• What to produce: Each line of the entries, from the first to the line containing "per atom 30.7", is to be transcribed exactly as it stands; include no other lines.

• Exercise data:
First-principles data

Formula  Space group  Case  Theory  Remark  Result  experiment
SrSnO3  Pm-3m  on the lattice of SrTiO3  PET-OMAD-S (machine-learned potential)  -  B0 269 GPa  -
L21 Ni2MnSn  -  biaxial ε∥ = -0.75%, (111) plane  GGA-PBE  -  calculated Eg 0.00 eV  -
trigonal Cd3Zn3Se2Te4  P3m1, trigonal  -  GGA-PBE  -  volume per atom 30.7 Å³ per atom  -
cubic Rb2PdF6  Fm-3m, cubic  biaxial ε∥ = -3%, (001) plane  GGA-PBEsol  -  volumetric mass density 4.299 g/cm3; mean nearest-neighbor separation 2.152 Å; shortest center-to-vertex distance in the Rb coordination polyhedron 2.947 Å; distance from Rb to its farthest first-shell neighbor 3.023 Å; strain perpendicular to the (001) plane 2.501 %  -
rhombohedral Sn3Si4Ge7  R3m, rhombohedral  29% unlike-species pairs, R3m ordering  r²SCAN+rVV10  doubtful: it includes the strain energy of another functional's geometry  formation energy per atom 0.09 eV/atom  -
monoclinic Ag5CuSn2  Pm, monoclinic  -  WC  -  DOS within ~0.2 eV of EF 0.263 states/eV per atom  -
trigonal ScGa3O6  P-3m1, trigonal  -  r²SCAN+rVV10  doubtful  hole effective mass (harmonic mean over directions) 0.793 m0  -
trigonal GaAlNSb  P3m1, trigonal  -  GGA-PBE  -  volume per atom 19.5 Å³ per atom  -
tetragonal InGaAl2N4  I-4, tetragonal  +2.4% strain along [100], no Poisson relaxation  GGA-PBEsol  -  calculated Eg 2.17 eV  -
tetragonal Fe4Co3Pt  P4/mmm, tetragonal  -  GGA-PBEsol  doubtful: it includes the strain energy of another functional's geometry  formation energy per atom -0.02 eV/atom  -
AuInGa4Se8  F-43m  -  GGA-PBEsol  -  DOS within ~0.4 eV of EF 0.078 states/eV per atom  -
rhombohedral Ta4WC5  R-3m, rhombohedral  -  r²SCAN  -  formation energy per atom -0.53 eV/atom  -
cubic PtNi3  Pm-3m, cubic  with the lattice vectors of MnNi3  r²SCAN  doubtful  net spin moment 0.65 μB/atom  unstrained PtNi3 (Cu3Au type, Pm-3m): saturation moment per atom = 0.415 μB (0 K, ordered state)
orthorhombic Ca2HfO4  Pbam, orthorhombic  -  SCAN  -  hole effective mass (harmonic mean over directions) 1.515 m0  -
rhombohedral Sc3LaO6  R3, rhombohedral  -  GGA-PBE  -  elastic tensor component C33 194.4 GPa; elastic tensor component C44 64.31 GPa; polycrystalline Poisson's ratio ν (Hill average) 0.301; vL (polycrystal) 7.068 km/s; S-wave velocity of the polycrystalline material 3.772 km/s; θD from elastic constants 533.6 K  -
tetragonal CdBi2  I4122, tetragonal  -  GGA-PBE  -  calculated Eg 0.00 eV  -
CsCl-type CsI  -  pressure: 8 GPa  SCAN  -  calculated Eg 4.00 eV  CsI (Pm-3m) at ambient pressure: band gap = 6.2 eV
β-Si3N4  P63/m, hexagonal  P63 before optimization  AM05  -  calculated Eg 4.21 eV  Si3N4 (amorphous): band gap = 5.0 eV (298 K)
GaAl5N3As3  P3m1  -  MACE-MPA-0 (machine-learned potential)  -  Voigt–Reuss–Hill shear modulus 36.31 GPa; VRH Young's modulus 97.74 GPa; elastic tensor component C11 136.2 GPa; elastic tensor component C12 78.30 GPa; elastic tensor component C13 84.21 GPa; elastic tensor component C33 207.3 GPa  -
LiCu3In2  P-3m1  -  AM05  -  formation energy per atom 0.20 eV/atom  -
famatinite-type Cu3AsSe4  -  -  LDA  -  volume per atom 20.5 Å³ per atom  -
rocksalt VN  Fm-3m, cubic  -  GGA-PBE  -  elastic tensor component C44 125.4 GPa; polycrystalline Poisson's ratio ν (Hill average) 0.284; vL (polycrystal) 9.236 km/s; S-wave velocity of the polycrystalline material 5.072 km/s; θD from elastic constants 816.1 K  Debye temperature = 420 K (B1, calorimetric, computed per mole of metal atoms only, low-temperature specific heat); VN (Fm-3m): Poisson's ratio = 0.256 (film, VRH average of measured elastic constants); VN (cubic, Fm-3m): C44 = 138 GPa (epitaxial single-crystal film on MgO(001), 1.2 um thick, SAW velocity directional variation)
hexagonal PdIrGe  P63/mmc, hexagonal  -  PBEsol+SOC  -  DOS within ~0.2 eV of EF 0.559 states/eV per atom  -
tetragonal AgGaSeTe  P4/mmm, tetragonal  -  PET-OMAD-S (machine-learned potential)  -  Voigt–Reuss–Hill shear modulus 23.48 GPa; VRH Young's modulus 63.43 GPa; elastic tensor component C11 100.5 GPa; elastic tensor component C12 84.21 GPa; elastic tensor component C13 34.48 GPa; elastic tensor component C33 131.1 GPa  -
rhombohedral Pb2ZrRuO6  R3m, rhombohedral  -  SevenNet-0 (machine-learned potential)  -  lowest ω_opt(Γ) (< 0 if imaginary) -105.4 cm-1  -
trigonal MoRe  P3m1, trigonal  pressure: 16 GPa  PW91  -  DOS within ~0.2 eV of EF 1.091 states/eV per atom; average electron speed at the Fermi level 3.895 10⁵ m/s  -
orthorhombic IrCoSi2  Pmn21, orthorhombic  -  LDA  -  DOS within ~0.2 eV of EF 0.403 states/eV per atom  -
tetragonal Na5Cd2As3  I4/mmm, tetragonal  -  GGA-PBEsol  -  formation energy per atom -0.31 eV/atom  -
rhombohedral AuGaSTe  R3m, rhombohedral  -  LAK  -  DOS within ~0.2 eV of EF 0.086 states/eV per atom  -
hexagonal LiGa2  P6/mmm, hexagonal  -  PET-MAD-S 1.6 (machine-learned potential)  -  elastic tensor component C44 15.31 GPa; polycrystalline Poisson's ratio ν (Hill average) 0.267; vL (polycrystal) 4.194 km/s; S-wave velocity of the polycrystalline material 2.363 km/s; θD from elastic constants 306.1 K  -
rhombohedral ScSb3Se3Te3  R3m, rhombohedral  -  SevenNet-0+D3(BJ) (machine-learned potential)  without LO-TO splitting  ω_max(Γ) 222 cm-1  -
HfTi2N3  I4/mmm  +1.2% biaxial strain in the (100) plane  GGA-PBE  -  volume per atom 10.6 Å³ per atom  -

DFT results

[r²SCAN] rhombohedral La₂CoMnO₆ (space group R3̄): unit cell dimension a = 5.520 Å, lattice parameter c = 13.19 Å, ρ = 6.980 g/cm^3, average nearest-neighbour interatomic distance = 2.024 Å, closest atom–atom distance = 1.905 Å
[r²SCAN] orthorhombic In₄GaAlAs₆ (space group C222), Sn_In (site 1 of 2), 1-in-8 replacement: unit cell dimension a = 5.990 Å, b lattice parameter = 17.98 Å, lattice parameter c = 5.982 Å, doped-site bond distance d_avg, averaged over the 4 nearest neighbours = 2.663 Å, relative change in volume per atom = 1.397 %
[r²SCAN] trigonal PdFeTe₂ (space group P3̄m1): unit cell dimension a = 4.245 Å, lattice parameter c = 5.519 Å, ρ = 8.048 g/cm^3, average nearest-neighbour interatomic distance = 2.773 Å, closest atom–atom distance = 2.759 Å
[r²SCAN+rVV10] W3SnS4Se4 (space group Pm): unit cell dimension a = 5.979 Å, b lattice parameter = 3.297 Å, lattice parameter c = 12.68 Å
[r²SCAN] tetragonal Ti₂WMn₃ (space group P4/mmm): unit cell dimension a = 2.972 Å, lattice parameter c = 8.956 Å
[HSE] rhombohedral KBa₂TlI₆ (space group R3): unit cell dimension a = 8.892 Å, lattice parameter c = 23.30 Å
[r²SCAN] NbIr3 (space group Pm-3m), Mg substituting for Ir, 4.17% Mg: unit cell dimension a = 3.906 Å, doped-site bond distance d_avg, averaged over the 12 nearest neighbours = 2.792 Å, relative change in volume per atom = 0.502 %
[r²SCAN] tetragonal BaAgSn₆ (space group P4/mmm): unit cell dimension a = 4.885 Å, lattice parameter c = 10.22 Å, ρ = 6.518 g/cm^3, average nearest-neighbour interatomic distance = 3.101 Å, average distance between Ba and its 16 nearest neighbours = 3.991 Å
[r²SCAN] hexagonal Y₃CuSiS₇ (space group P6₃), Sb_S (site 2 of 3), 1-in-14 replacement: unit cell dimension a = 9.911 Å, lattice parameter c = 5.858 Å, average distance from the dopant site to its nearest neighbor = 2.489 Å, relative change in volume per atom = 3.907 %
[r²SCAN] Au7Ag6 (space group R-3m), Cd substituting for Ag (16-fold site), 1 in 24: unit cell dimension a = 5.482 Å, lattice parameter c = 27.93 Å, doped-site bond distance d_avg, averaged over the 16 nearest neighbours = 3.243 Å, relative change in volume per atom = 0.292 %
[r²SCAN] orthorhombic W₂MoAl (space group Ama2), Nb_Mo, 1-in-8 replacement: unit cell dimension a = 4.993 Å, b lattice parameter = 7.017 Å, lattice parameter c = 7.018 Å, doped-site bond distance d_avg, averaged over the 14 nearest neighbours = 2.900 Å, relative change in volume per atom = 0.520 %
[r²SCAN] monoclinic Zn₃Se₂Te (space group Cc), As_Te, dopant: As, 16.7%: unit cell dimension a = 7.107 Å, b lattice parameter = 12.26 Å, lattice parameter c = 7.086 Å, doped-site bond distance d_avg, averaged over the 4 nearest neighbours = 2.400 Å, relative change in volume per atom = -1.444 %
[r²SCAN] rock-salt ZrC (space group Fm3̄m), Br_C, 1-in-16 replacement: unit cell dimension a = 4.766 Å, doped-site bond distance d_avg, averaged over the 6 nearest neighbours = 2.582 Å, relative change in volume per atom = 3.538 %
[HSE] tetragonal K₂MnI₅ (space group I4mm): unit cell dimension a = 8.542 Å, lattice parameter c = 9.756 Å, ρ = 3.581 g/cm^3, average nearest-neighbour interatomic distance = 3.002 Å, closest atom–atom distance = 2.710 Å
[HSE] trigonal Cs₂PtF₆ (space group P3̄m1): unit cell dimension a = 6.288 Å, lattice parameter c = 5.132 Å, ρ = 5.433 g/cm^3, average nearest-neighbour interatomic distance = 2.220 Å, closest atom–atom distance = 1.946 Å [experiment: a = 6.22, c = 5.01 Å (trigonal)]
[r²SCAN] orthorhombic HfSnO₄ (space group Pmn2₁), La_Hf, 1-in-4 replacement: unit cell dimension a = 3.289 Å, b lattice parameter = 9.806 Å, lattice parameter c = 4.829 Å, doped-site bond distance d_avg, averaged over the 6 nearest neighbours = 2.342 Å, relative change in volume per atom = 5.683 %
[r²SCAN] monoclinic MgZnSiO₄ (space group Cm): unit cell dimension a = 10.16 Å, b lattice parameter = 6.000 Å, lattice parameter c = 7.030 Å
[GGA-PBEsol] Ag2F5 (space group P-1), Hg substituting for Ag (site 3 of 4), 1 in 8: unit cell dimension a = 5.928 Å, b lattice parameter = 5.938 Å, lattice parameter c = 7.546 Å, doped-site bond distance d_avg, averaged over the 4 nearest neighbours = 2.117 Å, relative change in volume per atom = 1.229 %
[r²SCAN] Ir3PtGe4 (space group Pm), Al substituting for Ge (next to 4 Ir and 2 Pt), 1 in 16: unit cell dimension a = 5.578 Å, b lattice parameter = 3.582 Å, lattice parameter c = 6.306 Å, doped-site bond distance d_avg, averaged over the 6 nearest neighbours = 2.553 Å, relative change in volume per atom = -0.109 %
[r²SCAN] tetragonal ZrNbGa (space group P4/nmm): unit cell dimension a = 3.860 Å, lattice parameter c = 7.621 Å, ρ = 7.425 g/cm^3, average nearest-neighbour interatomic distance = 2.783 Å, closest atom–atom distance = 2.729 Å
[r²SCAN+D3(BJ)] monoclinic ZrTiS₄ (space group C2/m), As_S (next to 2 Ti and 1 Zr), 1-in-24 replacement: unit cell dimension a = 12.98 Å, b lattice parameter = 3.555 Å, lattice parameter c = 6.152 Å, doped-site bond distance d_avg, averaged over the 3 nearest neighbours = 2.603 Å, relative change in volume per atom = -0.855 %
[r²SCAN] cubic HfZrFe₄ (space group F4̄3m): unit cell dimension a = 7.052 Å
[r²SCAN+D3(BJ)] monoclinic Sn₂Pt₂S₅Se₃ (space group Pm): unit cell dimension a = 6.329 Å, b lattice parameter = 3.663 Å, lattice parameter c = 11.55 Å
[r²SCAN] tetragonal PdNiSn₄ (space group P4/mmm): unit cell dimension a = 4.480 Å, lattice parameter c = 6.429 Å, ρ = 8.236 g/cm^3, average nearest-neighbour interatomic distance = 2.734 Å, average distance between Ni and its 8 nearest neighbours = 2.722 Å
[r²SCAN] monoclinic Ba₃Ag₄Sn₂ (space group C2/m): unit cell dimension a = 12.60 Å, b lattice parameter = 4.877 Å, lattice parameter c = 9.575 Å, ρ = 6.202 g/cm^3, average nearest-neighbour interatomic distance = 3.043 Å, conventional-cell β = 100.4 degrees
[r²SCAN] tetragonal MgSc₂Zn (space group P4/mmm): unit cell dimension a = 3.395 Å, lattice parameter c = 7.275 Å
[HSE] monoclinic Mg₃Se₂Te (space group Cc): unit cell dimension a = 7.491 Å, b lattice parameter = 12.99 Å, lattice parameter c = 7.482 Å
[r²SCAN] 9R-BaRuO3 (space group R-3m), Hf substituting for Ru (site 1 of 2), 1 in 6: unit cell dimension a = 5.798 Å, lattice parameter c = 21.72 Å, doped-site bond distance d_avg, averaged over the 6 nearest neighbours = 2.078 Å, relative change in volume per atom = 2.407 %
[r²SCAN] tetragonal Sc₄HfNi₅ (space group P4/mmm): unit cell dimension a = 3.143 Å, lattice parameter c = 15.89 Å, ρ = 6.895 g/cm^3, average nearest-neighbour interatomic distance = 2.710 Å, closest atom–atom distance = 2.671 Å
[r²SCAN] rhombohedral Ga₅Al₂As₆Sb (space group R3m): unit cell dimension a = 4.060 Å, lattice parameter c = 69.68 Å
[r²SCAN] 3R beta-CuCNS (space group R3m), Co substituting for Cu, 25% Co: unit cell dimension a = 3.740 Å, lattice parameter c = 16.52 Å, average distance from the dopant site to its nearest neighbor = 1.888 Å, relative change in volume per atom = -1.574 %
[r²SCAN] Sc5Se4S (space group I4/m), Cl substituting for Se, 1 in 12: unit cell dimension a = 8.581 Å, lattice parameter c = 5.396 Å, doped-site bond distance d_avg, averaged over the 6 nearest neighbours = 2.879 Å, relative change in volume per atom = -0.200 %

• Solution to this exercise:
First-principles data

Formula  Space group  Case  Theory  Remark  Result  experiment
SrSnO3  Pm-3m  on the lattice of SrTiO3  PET-OMAD-S (machine-learned potential)  -  B0 269 GPa  -
L21 Ni2MnSn  -  biaxial ε∥ = -0.75%, (111) plane  GGA-PBE  -  calculated Eg 0.00 eV  -
trigonal Cd3Zn3Se2Te4  P3m1, trigonal  -  GGA-PBE  -  volume per atom 30.7 Å³ per atom  -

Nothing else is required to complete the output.